Golf: Somewhat appropriately, Darren Clarke yesterday had all the appearance of a sharp businessman.
Dressed in designer-grey pinstripe suit, and with hair suitably gelled, the Ryder Cup player had just arrived at the Champions Club at Moyvalley after a journey that involved flying into Dublin Airport on his private jet and taking a helicopter to the Co Kildare countryside to officially launch a private members club that is set to become the most exclusive in Ireland.
The course at Moyvalley, designed by Clarke, is the first to be licensed with the Champions Club brand.
The aim is that another five or six at locations around the world - all designed by International Sports Management (ISM) players including Clarke, Ernie Els, Lee Westwood, Paul McGinley and David Howell - will be included in a portfolio where members will have reciprocal playing rights.

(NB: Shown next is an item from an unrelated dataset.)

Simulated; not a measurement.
{"formula": "MgAgSb", "space_group": "I-4c2", "property": "piezoelectric response", "method": {"name": "r²SCAN, from the Berry phases and stresses of strained cells, the Born charges and the vibrations at Γ, at 0 K", "program": "dft", "known_error": "In our tests of r²SCAN on three crystals like wurtzite, d₃₃ was 2 to 20% from the measured one, and a soft crystal's coefficients, or those whose electrons' and atoms' parts largely cancel, can be much further off."}, "notes": ["The coefficients are the independent ones of one domain, in Voigt's notation, with x along a and y in the plane of a and b. e is for a held strain, and d for a free crystal. Both change sign in the inverted crystal.", "The values leave out spin–orbit coupling."], "caution": "Some of these results are doubtful; see the notes after them.", "structure": {"cell": {"a": 9.221, "c": 12.653}, "sites": [["Mg", "16i", 0.0276, 0.2809, 0.1133], ["Ag", "4a", 0, 0, 0.25], ["Ag", "4b", 0, 0, 0], ["Ag", "8e", 0.2801, 0.2801, 0.25], ["Sb", "16i", 0.0267, 0.2661, 0.3832]], "relaxed_in": "r²SCAN", "starting_structure": "a measured one from the Crystallography Open Database"}, "values": {"largest_longitudinal_e_C_per_m2": 0.25, "largest_longitudinal_d_pC_per_N": 3.6, "largest_shear_d_pC_per_N": 6.7, "size_of_hydrostatic_d_pC_per_N": 0.0, "largest_longitudinal_g_mV_m_per_N": 12.9, "largest_thickness_coupling_k2_percent": 0.2, "largest_shear_thickness_coupling_k2_percent": 0.5, "largest_clamped_film_e31f_C_per_m2": 0.23, "largest_harvesting_figure_GPa": 0.18, "e_C_per_m2": {"e15": 0.22, "e31": 0.23}, "d_pC_per_N": {"d15": 6.0, "d31": 3.4}, "elastic_constants_GPa": {"C11": 102, "C12": 34.4, "C13": 55.5, "C33": 73.3, "C44": 36.0, "C66": 8.5}}, "ground_state": {"method": "r²SCAN", "program": "dft", "energy_above_hull_meV_per_atom": 23, "magnetic_order": "none"}, "notes_on_the_results": {"notes": ["The longitudinal e is largest in size along (x, y, z) = (0.82, 0.00, 0.58), at +0.25 C/m². Of that, −0.28 comes from the electrons with the atoms held, and +0.53 from the atoms' shifts.", "A plate's most nearly longitudinal thickness vibration has a coupling k² of up to 0.2%, with the plate's normal along (x, y, z) = (0.82, 0.00, 0.58). Along it, the static permittivity with the cell held is 31.7, and the stiffness against stretching is 110 GPa. A shear thickness vibration's k² is up to 0.5%, with the normal along (x, y, z) = (0.51, 0.51, 0.70). Its motion is along (x, y, z) = (0.71, −0.71, 0.00), with an e of 0.22 C/m² in size and a stiffness at zero field of 34.8 GPa. The static permittivity along that normal is 31.8.", "In a film that its substrate holds in the plane, the transverse coefficient e₃₁,f, which is the charge on its faces for a stretch in the plane, is up to 0.23 C/m² in size, with the film's normal along c. With that normal, e₃₁,f is −0.23 C/m² for a stretch along (x, y, z) = (0.00, 1.00, 0.00), against +0.23 for one across that. Of the −0.23, +0.27 comes from the electrons with the atoms held, and −0.50 from the atoms' shifts, to which the vibration at 164 cm⁻¹ (79% Mg and 16% Sb, by kinetic energy) gives −0.36. The harvesting figure e₃₁,f²/ε is up to 0.18 GPa, with the normal along (x, y, z) = (0.82, 0.00, 0.57), where the film's relative permittivity is 31.7.", "In size, the largest longitudinal d is 3.6 pC/N, along (x, y, z) = (0.82, 0.00, 0.58). The largest voltage coefficient g of a plate with electrodes on its faces, which is d over the free crystal's permittivity, both along its normal, is 12.9 mV m/N, along (x, y, z) = (0.82, 0.00, 0.57). The largest shear coefficient of any cut is 6.7 pC/N in size, with the field along c, and the shear in the plane normal to the field. The crystal isn't polar, so an equal pressure on all sides gives no polarisation.", "A run warned that its k-mesh is coarse for the Berry phase, since the states at two neighbouring points overlap by only 0.71. So e and the figures that follow from it may be off, by an amount that we haven't tested.", "The lowest vibration at Γ, at 17 cm⁻¹, is too near zero to tell whether the crystal would distort.", "The remaining notes are on the crystal's structure and ground state.", "In r²SCAN, a gap as narrow as this crystal's is often half the real one, or less."]}, "run_times": {"this_property": ["r²SCAN DFPT Γ-point phonons, permittivity and Born charges with their ground state (24 atoms, 75 k-points, 8×8×8 k-mesh for the density and further k-points of its own for the field's response): 21 min on 16 vCPUs (Intel Xeon).", "r²SCAN single point with Berry-phase polarisation, 5 runs (24 atoms, 5×5×5 k-mesh): 19 to 68 s each on 16 vCPUs, summing to 3.8 min.", "Together these used 6.6 vCPU-hours."]}}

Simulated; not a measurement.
{"formula": "Ba3TmRu2O9", "space_group": "P6_3/mmc", "property": "relaxed structure and formation energy", "method": {"name": "r²SCAN", "program": "our DFT code", "known_error": "On compounds of trivalent lanthanides with 4f in the core in our tests, it missed measured volumes by 1.5% and five formation enthalpies by 0.1 eV per atom on average. Its competing phases and elements may have used any of our builds. Put on one zero, their energies agreed within 0.13 meV per atom in nine of ten, but about one magnetic run in fifty ended in another state."}, "notes": ["A learned potential took the relaxation's first steps, and DFT finished it. No distortion of lower symmetry was looked for, except any that an order of spins or orbitals brings, so the crystal may be unstable against one.", "The hull is built from a list of measured and predicted phases of these elements, in the same method. Most of those were relaxed by a learned potential and then loosely by DFT, which in a few left the potential's cell as it was.", "A label such as Ba1 counts that element's sites, in the structure's order.", "The formation energy is relative to bcc Ba, hcp Tm (taken without spin, though weak 5d moments would lower that metal by about 25 meV per atom in r²SCAN with 4f frozen), hcp Ru and O₂ molecules.", "Our list of phases has no other structure of this formula, so none was compared.", "Tm is calculated as trivalent, with its 4f electrons held in the core, so their moment and levels are left out. Its PAW file is pslibrary's, regenerated with an added f projector that was set by agreement with VASP.", "Holding 4f in the core leaves false steps in formation energy from one lanthanide to the next. In our tests against measurement, and relative to La₂O₃, the sesquioxides in plain r²SCAN are bound too weakly by 0.4 eV for each Pr, 0.25 for Nd and 0.1 for Sm, and too strongly by up to 0.1 for Tb to Er and 0.2 for Tm. Gd's and Lu's, with 4f in the valence, are 0.15 and 0.2 too weak on that scale. The steps are smaller in alloys. The energy above the hull mostly cancels these steps. A frozen 4f shell overstates the lanthanides' contraction. In our r²SCAN tests against measured cells, insulators' volumes were typically 2% too large with Pr or Nd and 1 to 2% too small with Dy to Tm, against 0.5% too large with Y, La or Lu. Tm's empty 4f level may really lie below the conduction band, and narrow the gap.", "The calculation leaves out spin–orbit coupling, which is strong on Ru, and can change or remove the moments, and with them the order and any gap.", "r²SCAN can choose the wrong magnetic order, or give one to a crystal that really has none."], "caution": "Some of these results are doubtful; see the notes after them.", "structure": {"cell": {"a": 5.886, "c": 14.348}, "sites": [["Ba", "2b", 0, 0, 0.25], ["Ba", "4f", "1/3", "2/3", 0.096], ["Tm", "2a", 0, 0, 0], ["Ru", "4f", "1/3", "2/3", 0.6609], ["O", "6h", 0.5111, 0.0222, 0.25], ["O", "12k", 0.1746, 0.3492, 0.5872]], "relaxed_in": "r²SCAN", "before_relaxation": {"source": "a measured one from the Crystallography Open Database", "space_group": "P6_3/mmc", "cell": {"a": 5.869, "c": 14.454}, "sites": [["Ba", "2b", 0, 0, 0.25], ["Ba", "4f", "1/3", "2/3", 0.0928], ["Tm", "2a", 0, 0, 0], ["Ru", "4f", "1/3", "2/3", 0.662], ["O", "6h", 0.5118, 0.0236, 0.25], ["O", "12k", 0.1751, 0.3502, 0.5875]]}}, "values": {"formation_energy_eV_per_atom": -2.552, "energy_above_hull_meV_per_atom": 0, "band_gap_eV": 0.65, "gap_is_direct": false, "least_direct_gap_eV": 0.79, "density_g_per_cm3": 7.15, "volume_Å3_per_atom": 14.35, "magnetic_order_without_4f_moments": "antiferromagnetic", "kind_of_order_is_decided_in_this_method": true, "net_moment_without_4f_moments_μB_per_formula_unit": 0.0, "dimensions_of_bonding": 3, "is_polar": false, "nearest_neighbours_Å": {"Ru–O": 1.93, "Tm–O": 2.18, "Ba–O": 2.86}, "neighbours": {"Ba1": "12 O (6 at 2.94 and 6 at 2.95 Å) [BaO₁₂ anticuboctahedron]", "Ba2": "12 O (3 at 2.86, 6 at 2.95 and 3 at 3.09 Å) [BaO₁₂ cuboctahedron]", "Tm": "6 O at 2.18 Å [TmO₆ octahedron]", "Ru": "6 O (3 at 1.93 and 3 at 2.04 Å) and 1 Ru at 2.56 Å [RuO₆ octahedron, angles 85 to 93°]", "O1": "2 Ru at 2.04 Å (78° apart) and 4 Ba (2 at 2.86 and 2 at 2.95 Å)", "O2": "1 Ru at 1.93 Å, 1 Tm at 2.18 Å and 4 Ba (1 at 2.94, 2 at 2.95 and 1 at 3.09 Å)"}, "shortest_distances_of_other_pairs_Å": {"Ba–Ru": 3.52, "Ba–Tm": 3.59}, "lowest_mixture_of_other_formulas": [{"formula": "Ba2TmRuO6", "space_group": "Fm-3m", "share_of_atoms": 0.667, "formation_energy_eV_per_atom": -2.801, "structure_is_from": "the Materials Project"}, {"formula": "BaRuO3", "space_group": "P6_3/mmc", "share_of_atoms": 0.333, "formation_energy_eV_per_atom": -2.047, "structure_is_from": "the Materials Project"}], "energy_above_that_mixture_meV_per_atom": -3}, "measured": ["Measured at an unlisted temperature: a = 5.869 Å and c = 14.454 Å (Doi and Hinatsu, Journal of Materials Chemistry, 2002; COD 7204341). The relaxed volume is 0.2% smaller. In the measured cell, the relaxed fractional coordinates put every atom within 0.05 Å of its measured place.", "Measured: volume 14.37 Å³/atom (diffraction)."], "notes_on_the_results": {"notes": ["Through its 12 O, Ba1 shares faces with 6 Ba, 2 Tm and 6 Ru, and corners with 12 Ba. Through its 12 O, Ba2 shares faces with 7 Ba, 3 Tm and 4 Ru, and corners with 9 Ba and 3 Ru. Through its 6 O, Tm shares faces with 8 Ba, and corners with 6 Ru. Through its 6 O, Ru shares faces with 7 Ba and 1 Ru, and corners with 3 Ba and 3 Tm.", "The relaxed crystal is itself among the listed phases, and the Materials Project or the COD lists a sample in its space group.", "The band gap is indirect, from K to A. The least direct gap lies at L.", "Without a U, the gap in r²SCAN of a compound with moments on an open d shell can be several times too narrow."]}, "run_times": {"relaxation_and_ground_state": ["The learned potential PET-OMat, first guess at the structure, which DFT may not use (30 atoms): 19 s on 4 vCPUs (AMD EPYC).", "Our DFT code, r²SCAN single point, 9 runs (30 atoms): from 13 s (50 k-points, light settings) to 81 s (324 k-points) on 4 vCPUs, summing to 6.4 min.", "Our DFT code, r²SCAN single point, 4 runs (spin-polarised): from 9 s (30 atoms, 72 k-points, light settings) to 33 s (60 atoms, 36 k-points, light settings) on 16 vCPUs, summing to 74 s.", "Our DFT code, r²SCAN single point, 3 runs (60 atoms, 36 k-points, spin-polarised, light settings): 4 s each on one H100 GPU, summing to 13 s.", "Our DFT code, r²SCAN relaxation, 3 runs (30 atoms): from 31 s (50 k-points, 6 steps) to 3.5 min (147 k-points, spin-polarised, 5 steps) on 4 vCPUs (Intel Xeon), summing to 5.0 min.", "Our DFT code, r²SCAN relaxation (30 atoms, 147 k-points, 3 steps): 16 s on 16 vCPUs (AMD EPYC).", "Our DFT code, r²SCAN single point with band energies, 2 runs (30 atoms, 147 k-points, spin-polarised): 2.9 min (bands at 19 k-points) and 4.0 min (bands at 47 k-points) on 4 vCPUs (Intel Xeon).", "Together these used 99 vCPU-minutes and 13 s of an H100."]}}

By the way, it will cost you €75,000 to become a member.
"Give us a profile of your typical member?" The question was put to Chubby Chandler, the head of ISM who has devised the concept of the Champions Club, which will have courses around the world designed by players from the company's stable.
"Typical member? Darren Clarke," replied Chandler.
"A wealthy guy who wants to spend time at a private members club."
Moyvalley, a €100 million project funded by Co Antrim-born property developer Alastair Jackson, has been named as the first course to be part of the exclusive worldwide concept aimed at delivering the highest "five- to six-star standards", as Clarke put it, for wealthy golfers.
Projects are being considered in Mauritius, Bahrain, Dubai, Spain and England.
Jackson has also developed the New Forest course near Kinnegad, Co Westmeath, and has plans for another complex, including a course designed by Mark O'Meara, at Kilmeaden, Co Waterford.
The development at Moyvalley includes plans for apartments and houses ranging in price from €500,000 up to €2 million as well as a hotel.
The course is ready for play, and will this weekend stage the Darren Clarke Foundation, with Ireland's top boys and girls receiving coaching from the golfer and playing in a tournament, but it won't officially open until next March.
Clarke, who played the course in the run-up to the European Open in July, has designed a layout that measures 7,369 yards off the back tees (with the option to lengthen it should it be required).
However, the Ulsterman's design approach is such that the layout will test elite golfers off those tees, but offers handicap players a tough but enjoyable test.
"I don't want players coming in off the golf course saying, 'I'm not going back out there again'. I want people to walk in and say, 'that was fun, that was different'. I want to make golf fun for people more than anything else."
The first tranche of memberships priced at €75,000 (the figure is expected to increase in the second phase of offers) has been released at Moyvalley and the course will only be accessed by members and their guests or residents of the hotel.
A ceiling of 450 members has been set.
"This is an exciting, new venture which will add to Ireland's rich golfing heritage and provide standards previously only aspired to," said Dublin solicitor Dougie Heather, the chairman of ISM.